§ 9819. Reallocation of receipts
(a) Receipts from the tax imposed by this chapter on sales of construction materials used
in qualified projects under 24 V.S.A. chapter 76A shall be allocated by the Commissioner of Taxes and paid to the municipality in which
the project is located as follows:
(1) in a municipality in which the population is 7,500 residents or less, all receipts
from sales in excess of $100,000.00 of construction materials used in each separate
qualified project located in that municipality;
(2) in a municipality in which the population is greater than 7,500 residents but fewer
than 30,000 residents, all receipts from sales in excess of $200,000.00 of construction
materials used in each separate qualified project located in that municipality; and
(3) in a municipality in which the population is more than 30,000 residents, all receipts
from sales in excess of $1,000,000.00 of construction materials used in each separate
qualified project located in that municipality.
(b)(1) Beginning in fiscal year 2007, the Vermont Downtown Development Board, established
under 24 V.S.A. § 2792, may certify for allocation to municipalities sales tax revenues under this section,
so that the total shall not exceed $1,500,000.00, when considered together with the
following:
(A) credits awarded under subsections 5930cc(a) and (b) of this title, concerning qualified historic rehabilitation projects and qualified façade improvement projects; and
(B) credits awarded under subsection 5930cc(c) of this title, concerning qualified code
improvement projects.
(2) A total annual allocation of no more than 30 percent of these tax credits in combination
with sales tax reallocation may be awarded in connection with all of the projects
in a single municipality.
(c) As used in this section:
(1) “Construction materials” means all materials purchased by the owner or owner’s representative,
project manager, construction manager, general contractor, or subcontractor to be
incorporated into a qualified project.
(2) “Qualified project” means expansion or rehabilitation of contiguous real property
that is or will be used at the completion of the expansion or rehabilitation as a
structure in a downtown development district designated under 24 V.S.A. chapter 76A, but only to the extent that the expansion or rehabilitation becomes an integral
component of the real property and the project does not seek qualification for either
tax credit authorized under subsection 5930cc(a) or (b) of this title. “Qualified
project” also means new construction of contiguous real property that will be used
at the completion of the construction as a structure in a downtown development district
designated under 24 V.S.A. chapter 76A, but only to the extent that the new construction is compatible with the buildings
that contribute to the integrity of the district in terms of materials, features,
size, scale and proportion, and massing of buildings.

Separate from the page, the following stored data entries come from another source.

Calculated properties

Experiment gives Nb (Im-3m) a bulk modulus of 170.2 GPa (298 K, isothermal). With PET-OMAD-S (machine-learned potential), we obtain for niobium metal (Nb) (space group Im3̄m) a bulk modulus of 147 GPa.
With DFT-PBE, we obtain for Co₄GaMn₂Sn (space group R3̄m) (remark: doubtful: it includes the strain energy of another functional's geometry) a formation energy of -0.15 eV/atom.
Calculations on Au₅Ni₃Sn₈ (space group P3̄m1) with DFT-PBE yield a volume of 21.4 Å³/atom.
Calculations on AsIn₂P (space group R3m) ((112̄0)-plane biaxial strain: +1.2%) with MACE-MPA-0 (machine-learned potential) yield an energy relative to the unstrained cell of 2.676 meV/atom and a mean in-plane stress, positive in tension of 1.260 GPa.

DFT results

| Crystal | Symmetry | System | Functional | Result |
|---|---|---|---|---|
| ordered In<sub>0.4</sub>Ga<sub>0.6</sub>As<sub>0.6</sub>Sb<sub>0.4</sub> | Imm2 | (100) surface plane, thickness t = 4.2 Å | HSE06 | electron affinity (EA) 3.53 eV |
| Ti5IrGa2 | I4/mmm | (100) surface, 11.3 Å film | PBEsol | surface energy σ 2.04 J/m^2 |
| intermetallic Rh<sub>8</sub>Ni | I4/mmm | (001) surface plane, thickness t = 3.8 Å | r2SCAN | surface energy σ 2.60 J/m^2 |
| titanium monofluoride | R-3m | 2D form, N = 2 layers | LDA | near-Fermi-level density of states (DOS, window half-width ≈ 0.2 eV) 0.339 states/eV per atom |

Computed values

Calculations on a substitutional S impurity at the Te site in Cd2SeTe [P3m1] (1/9 substitution) with PBEsol yield a substitutional energy of -0.5 eV.

Calculations on the (101) surface of K2MnCl4Br2 [I4/mmm] (17.0 Å thick film) with HSE06 yield a conduction band minimum below the vacuum level of 5.7 eV.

Within LAK on r²SCAN geometries, Ta-doped InGaZnO4 (R3m, 25% of Ga sites substituted, 3.1×10²¹ cm⁻³) (Ga/Zn layer-ordered crystal, periodic neutral dopants, pristine r2SCAN cell, no SOC) (remark: not checked against measurements; dopant states pin the Fermi level, so the carrier count is an estimate) is found to have a mean energy of the lowest minority-spin Ta d level in the conduction band (above the valence band edge) of 4.91 eV, a bottom of the lowest minority-spin Ta d level in the conduction band (above the valence band edge) of 4.79 eV, a top of the lowest minority-spin Ta d level in the conduction band (above the valence band edge) of 5.13 eV, a filling of the lowest minority-spin Ta d level in the conduction band of 0.0 % and a share on Ta of the lowest minority-spin Ta d level in the conduction band of 55 %.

First-principles data

[PET-MAD-S 1.6+D3(BJ) (machine-learned potential)] MgPb3I8 (P2/m), 2D sheet, 1 layer: energy of cleavage = 0.18 J m⁻²
[rVV10] mackinawite (FeS) (P4/nmm), 2D sheet, 5 layers (remark: doubtful): energy of cleavage = 0.53 J m⁻²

First-principles data

SnTaSe2 in P6_3/mmc by r2SCAN => magnetic moment per atom 0.00 Bohr magnetons per atom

DFT results

rock-salt magnesium selenide (Fm-3m)
functional: PBEsol
lattice constant a: 5.448 Å
density: 4.243 g/cm³
mean distance to the nearest neighbour: 2.724 Å
observed: a = 5.45 Å (rock-salt, 298 K), density 4.21 g/cm³ (rock salt)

Computed values

r2SCAN+rVV10 run on hexagonal CuAlO2(10-10) deposited on CuInSe2(110) finished: work of separation = 0.511 J/m2, shortest nearest-neighbour distance across the interface = 1.99 Å, interface dipole barrier = -0.623 eV
r2SCAN+rVV10 run on IrO2(101) deposited on LuIr2(111) finished: work of separation = 4.93 J/m2, shortest nearest-neighbour distance across the interface = 2.04 Å, CPD = 1.31 eV
r2SCAN+rVV10 run on Ba2SnO4(001) deposited on ZnTe(110) finished: work of separation = 0.494 J/m2, shortest nearest-neighbour distance across the interface = 1.86 Å, interface dipole barrier = -2.92 eV
r2SCAN+rVV10 run on P4/nmm BiOI(001) on Pm-3m BaSnO3(100), fit 3 finished: work of separation = 0.321 J/m2, shortest nearest-neighbour distance across the interface = 3.33 Å, interface dipole barrier = -0.279 eV
r2SCAN+rVV10 run on SrGd2O4(100) deposited on Al5C3N(0001) finished: work of separation = 1.04 J/m2, shortest nearest-neighbour distance across the interface = 1.83 Å, interface dipole barrier = -2.16 eV
r2SCAN+rVV10 run on CaTi2O4(001) deposited on Ba2OTe(001) (remark: this method failed a lab check: work of separation) finished: work of separation = 0.541 J/m2
r2SCAN+rVV10 run on MgAl2O4(110) deposited on orthorhombic CaSnO3(001) finished: work of separation = 2.69 J/m2, shortest nearest-neighbour distance across the interface = 1.79 Å, interface dipole barrier = 0.398 eV
r2SCAN+rVV10 run on Nb2Se3(10-1) deposited on Ba2ZnBi2(010) (remark: this method failed a lab check: work of separation) finished: work of separation = 0.740 J/m2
Calculated properties

Br1 C2 N1 Sc3 Ta1 [P6$_{3}$mc] by r²SCAN → heat of formation -1.28 eV atom⁻¹
La [Fm$\bar{3}$m] by PBEsol → heat of formation 0.06 eV atom⁻¹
orthorhombic ordered Rb0.5K0.5CO in Cmcm, +3% strain along [010], no Poisson relaxation by DFT (LDA) -> electron effective mass 0.64 m₀
tetragonal AgSbF4 in P4/mmm by LAK -> electron effective mass 0.50 m₀
tetragonal ordered Sr0.5Ca0.5HfO3 in I-42m by r²SCAN+rVV10 -> electron effective mass 0.79 m₀
tetragonal K2Ca2SbBi in P4mm by SCAN+rVV10 -> electron effective mass 0.22 m₀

(d) The allocation shall be determined as follows:
(1) The municipality and the owner of the qualified project shall submit to the Board
a joint application for a reallocation of the sales taxes generated by the qualified
project. The application shall describe the project to be constructed and shall include
an estimate of the taxable cost of construction materials that will be used in the
qualified project. The estimate shall be based upon the successful bid documents.
(2) The Board shall review the joint application. If the project meets the requirements
of this section and the requested allocation does not exceed the statutory limit set
by this section, the Board shall approve the application and forward it to the Commissioner
of Taxes who may authorize an allocation up to the approved amount. Fifty percent
of the authorized allocation shall be paid to the municipality when construction is
50 percent complete as determined by the Board, and the balance shall be paid after
completion of the project.
(3) Tax revenues allocated to a municipality under this section shall be used by the municipality
only for expenditures related to the support of the qualified project that generated
those revenues. (Added 1997, No. 71 (Adj. Sess.), § 51a; amended 1997, No. 120 (Adj. Sess.), § 1b; 2001, No. 114 (Adj. Sess.), § 12, eff. May 28, 2002; 2001, No. 114 (Adj. Sess.), § 17, eff. July 1, 2003; 2005, No. 14, § 9; 2005, No. 75, § 13; 2005, No. 183 (Adj. Sess.), § 13.)